■ REQUIRED TASKS
1) According to the passage on getting over a lost love, in what kind of position should people be held?
2) Decide whether each statement agrees with the passage on getting over a lost love, answering yes or no and quoting the words that settle it: (a) The author intends to give only one way to get over the individual. (b) Life is described as something that cannot be predicted. (c) Whatever comes after you have done what you are able to do is in your hands.

+++ GIVEN PASSAGE

Your heart is broken. Your pillow is wet. You are having sleepless nights and looking for ways to either get back together or look for ways to get over that individual. No matter what you’ve done through the weeks or months that have passed, you’ve been in a slump. Feeling blah and out of character because this individual, this person you loved so much, is no longer apart of your life. You’ve tried various methods on how to get over this person and NOTHING seems to work.

I will list several ways on how to get over this individual and why you can’t get over this individual, insha’Allah.

Why You Can’t Get Over Them?

1. Your expectations of being together were held way too high. As you know, life is unpredictable. Today you are healthy, tomorrow morning you are feeling sick with a high fever. Coughing, vomiting, thinking yesterday I was just fine, what happened to me today? When holding such high expectations of things you can only dream about coming true, eventually when it doesn’t you are in for a huge disappointment. This is how life can be at times. Unpredictable. You’ve held such high expectations of things coming true, when it didn’t, your life came crashing down like a building that has just been demolished or jenga. You want to NEVER hold anyone or anything to such high expectations that when it doesn’t go your way, your life goes away with it too. You are only capable of doing and giving what you are able to. After that, whatever comes is not in your hands and never has been. Hold people in a balanced position, when and if things don’t go as you’ve hoped or planned, your soul, your heart is not going with those expectations that have crumbled.

++++++
+++ DATASET EXCERPT

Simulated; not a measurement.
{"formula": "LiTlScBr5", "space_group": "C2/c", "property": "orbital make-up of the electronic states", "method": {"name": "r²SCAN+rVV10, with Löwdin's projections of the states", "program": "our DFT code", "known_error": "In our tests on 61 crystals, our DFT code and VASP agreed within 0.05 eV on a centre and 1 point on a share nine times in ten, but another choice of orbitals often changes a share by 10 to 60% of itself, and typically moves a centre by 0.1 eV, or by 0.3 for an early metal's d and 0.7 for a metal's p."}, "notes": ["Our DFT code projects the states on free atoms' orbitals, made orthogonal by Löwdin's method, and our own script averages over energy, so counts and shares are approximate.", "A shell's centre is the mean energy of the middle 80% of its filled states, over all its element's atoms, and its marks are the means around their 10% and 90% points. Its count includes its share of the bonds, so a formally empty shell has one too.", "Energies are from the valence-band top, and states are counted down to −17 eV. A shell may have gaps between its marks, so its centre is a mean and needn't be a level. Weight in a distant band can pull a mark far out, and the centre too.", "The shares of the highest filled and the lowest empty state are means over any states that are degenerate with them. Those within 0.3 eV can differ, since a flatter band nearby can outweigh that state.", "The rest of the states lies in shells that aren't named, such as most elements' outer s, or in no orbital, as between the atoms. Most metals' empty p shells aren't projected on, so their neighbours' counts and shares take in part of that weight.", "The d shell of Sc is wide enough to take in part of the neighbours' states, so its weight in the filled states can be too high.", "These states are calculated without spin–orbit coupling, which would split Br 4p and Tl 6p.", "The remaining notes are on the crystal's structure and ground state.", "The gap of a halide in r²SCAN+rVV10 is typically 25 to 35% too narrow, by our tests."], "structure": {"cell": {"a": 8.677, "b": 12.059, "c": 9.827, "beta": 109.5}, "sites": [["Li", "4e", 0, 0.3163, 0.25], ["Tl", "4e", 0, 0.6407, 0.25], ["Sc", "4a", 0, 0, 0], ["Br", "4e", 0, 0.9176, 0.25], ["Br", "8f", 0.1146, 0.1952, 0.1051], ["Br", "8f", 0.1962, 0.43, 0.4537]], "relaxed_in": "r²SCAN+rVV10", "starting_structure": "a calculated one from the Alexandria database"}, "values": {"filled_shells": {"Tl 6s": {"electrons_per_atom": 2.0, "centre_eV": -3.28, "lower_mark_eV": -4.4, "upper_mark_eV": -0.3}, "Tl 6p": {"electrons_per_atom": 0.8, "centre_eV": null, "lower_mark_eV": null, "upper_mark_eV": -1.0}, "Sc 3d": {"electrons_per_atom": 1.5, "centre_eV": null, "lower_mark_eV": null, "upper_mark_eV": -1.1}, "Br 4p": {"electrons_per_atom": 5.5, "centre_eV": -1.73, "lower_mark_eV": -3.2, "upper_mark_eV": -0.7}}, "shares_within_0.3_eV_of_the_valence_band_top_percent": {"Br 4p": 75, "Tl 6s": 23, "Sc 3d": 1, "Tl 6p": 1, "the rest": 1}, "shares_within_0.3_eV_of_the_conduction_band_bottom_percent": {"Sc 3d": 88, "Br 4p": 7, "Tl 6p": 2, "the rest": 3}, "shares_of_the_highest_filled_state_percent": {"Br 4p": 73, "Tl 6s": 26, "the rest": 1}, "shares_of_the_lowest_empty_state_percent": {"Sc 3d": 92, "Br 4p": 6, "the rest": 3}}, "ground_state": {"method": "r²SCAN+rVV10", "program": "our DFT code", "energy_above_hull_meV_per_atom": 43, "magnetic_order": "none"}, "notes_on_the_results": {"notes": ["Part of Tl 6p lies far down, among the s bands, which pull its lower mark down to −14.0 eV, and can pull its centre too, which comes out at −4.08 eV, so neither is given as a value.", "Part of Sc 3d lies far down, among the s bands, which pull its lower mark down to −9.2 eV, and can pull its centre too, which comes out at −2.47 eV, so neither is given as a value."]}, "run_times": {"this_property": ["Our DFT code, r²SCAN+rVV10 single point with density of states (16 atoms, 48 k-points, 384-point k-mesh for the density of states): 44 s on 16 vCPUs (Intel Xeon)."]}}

++++++

■ ANSWERS BY ITEM NUMBER
1) A balanced position.

2) (a) No: "I will list several ways on how to get over this individual". (b) Yes: "life is unpredictable". (c) No: "After that, whatever comes is not in your hands and never has been."